The abuses of the star-system have become exacerbated by the return of Celebrity Politics. Claudia Rosett described how the Age of Obama has become once again the Age of Great Men; an age good good for diplomats who've always wanted One Number to call in a crisis and journalists who prefer one story to cover in each country. Instead of a confusing world of many small people telling complex stories, the Age of Obama offers up again the comfortingly simple stage where everyone wears a signature costume and every utterance can be scripted. It's a place of comforting narratives with good guys in snazzy suits and bad guys wearing cheap cologne and clutching worn Bibles. You almost know who's going to win. It's a great worldsince everything can once again be boiled down into a news magazine you can read at the dentist's office. Rosett writes eloquently about the attractions of celebrity politics.

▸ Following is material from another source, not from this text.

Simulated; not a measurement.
{"material": "amorphous Al₀.₆Mg₀.₄O₀.₉₅N₀.₂₄ on 4H-SiC", "family": "amorphous insulators on GaN and silicon carbide", "design": {"channel": "4H-SiC", "host": "Al", "guest": "Mg", "share": 0.4, "nitrogen": 0.2}, "what": "one periodic stack of amorphous Al₀.₆Mg₀.₄O₀.₉₅N₀.₂₄ and 4H-SiC(0001), with two interfaces", "formula": "Al33Mg22C120H24N15O61Si120", "method": "Quenched from the melt with the learned potential PET-MAD, and partly relaxed in r²SCAN with the channel's inner planes held. The barriers use this stack's line-up, HSE06 edges for the channel, and dielectric-dependent PBE0 edges for the vibrating glass. The channel is two mirrored halves, whose backs are capped with hydrogen and face each other across a gap.", "check_against_measurements": {"summary": "Barriers for holes were compared with 18 photoemission values from three groups, mostly of simple oxides on GaN. A change of insulator within one group's values was 0.63 eV off, against 1.03 eV for predicting no change, but among the metal oxides alone it was hardly better than predicting no change. Barriers for electrons failed the same check (1.6 eV off, no better than no change), and oxynitrides, the interface's own dipole and the other properties are unchecked.", "properties": {"barrier for holes": {"bar": "missed, with an error in a change of 0.63 eV, where 0.5 was allowed and predicting no change gives 1.03", "least_change_taken_as_resolved": "0.65 eV"}}, "failed": {"barrier for electrons": "an error in a change of 1.63 eV, against a bar of 0.50 and 1.60 for predicting no change"}}, "known_limit": "Against 12 measured cases on GaN and SiC, ten of this method's conduction edges were within about 0.8 eV, as often high as low. MgO's was about 3 eV too low, and that of an oxide of Al and Ti 1.5 eV too high. So a change in the barrier for electrons between insulators was no better than predicting none.", "caveats": ["By our own rule, a cell is partly crystallised if its cations' strongest Bragg peak is over half a perfect crystal's. Glassy ones have 0.15 to 0.4 of it, and some lie between.", "The hybrid's gaps of these glasses can miss those of real films by about 2 eV either way. Silica's is 9.9 eV against a measured 8.9 (Afanas'ev and Stesmans, 2000), and MgO's barriers on GaN are 2.3 eV for holes and 0.1 for electrons, against a measured 1.2 and 2.8 (Supardan and colleagues, 2019)."], "against_photoemission": "This very pair wasn't compared. In the check's Al₂O₃ on 4H-SiC, the insulator's conduction edge over the channel's valence edge is 0.82 eV below one group's measured value, and the barrier for holes is 0.71 eV above one group's measured value. Nitrogen moves the valence edge, and this design may miss by another amount.", "quench_ps": 13.8, "partly_crystallised": false, "strongest_bragg_peak_of_the_cations": 0.364, "barriers_ev": {"electrons": -0.069, "holes": 2.212}, "r2scan_gap_at_one_k_point_ev": 2.418, "largest_force_left_ev_angstrom": 0.057, "structure_from_learned_potential": {"lattice_angstrom": [[9.228, 5.328, 0.0], [-9.228, 5.328, 0.0], [0.0, 0.0, 45.01]], "sites_fractional": [["Si", 0.9983, 0.5044, 0.6081], ["Si", 0.1659, 0.8395, 0.6074], ["Si", 0.0056, 0.0075, 0.61], ["Si", 0.1692, 0.3382, 0.6092], ["Si", 0.3348, 0.6731, 0.6088], ["Si", 0.3356, 0.1718, 0.6103], ["Si", 0.5018, 0.5059, 0.6106], ["Si", 0.6671, 0.8405, 0.6101], ["Si", 0.4982, 0.0001, 0.6076], ["Si", 0.6641, 0.3363, 0.6089], ["Si", 0.8369, 0.6718, 0.6097], ["Si", 0.8281, 0.1681, 0.6082], ["C", 0.1665, 0.6707, 0.5951], ["C", 0.3325, 0.004, 0.5944], ["C", 0.1694, 0.1721, 0.5951], ["C", 0.3353, 0.5054, 0.5958], ["C", 0.5005, 0.8348, 0.5941], ["C", 0.5001, 0.3392,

There is a strange, alternate universe overtaking the international stage, in which the competition is less about decency, morality or democratic values than about intrigue, thrills, trappings and ultimately the ability to hold the attention of a crowd. And yes, it's possible that for the novelty of the season, al-Qaddafi at the U.N. General Assembly next month will trump them all. The debate continues over where exactly he will stay, and whether he will bring such affectations as his Bedouin tent--an item which for gossip value promises to briefly outrank even Hollywood's Jolie-Pitt saga. True to celebrity form, modern despots have their cliques. Between the road shows and house calls in which they now deal as erstwhile equals with envoys of the world's democracies, modern thugs enjoy advertising their sit-downs with each other....
These are celebrities who answer to no law and no electorates. They are increasingly in the business of eroding rules of conduct that are vital to any civilized world order. They are riding much too high these days, and while it may be human nature to watch them with interest, it would be folly to forget for even a moment that all that glitter, wealth and showmanship--from Bedouin tent to designer shoes to creamy stationery--comes from the barrel of a gun.
Perhaps nothing captures the Obama administration's atmospherics so perfectly as their vacation at Martha's Vineyard. The Telegraph writes: "as President Obama flies his family back home to Washington, they will rapidly be followed by an armada of private jets from the tiny local airport. After next weekend's Labour Day holiday, the exodus of billionaire businessmen, media tycoons and Hollywood stars who summer on the island will be complete. From Oprah Winfrey and Beyonce to Valerie Jarrett and the Clintons, they'll all be gone. In a matter of days, the island's population withers from 100,000 to just 15,000." Camelot is back with an all-new cast and it's a safe bet that that its promoters feel that theater sales have been slumping recently because the public has been waiting for a re-run all these years. Stun them with the costumes; knock 'em dead with the glitz. Happy Days are Here Again. No one seems worried that everything appears slightly out of date. And if the opening day box office take is a little small, no matter: a faster change of props will set the audiences hearts a-flutter; though maybe not. As Tariq Ramadan and Ted Kennedy's change in fortunes reminds us, in the Court of Kings everyone is always just a little past his prime.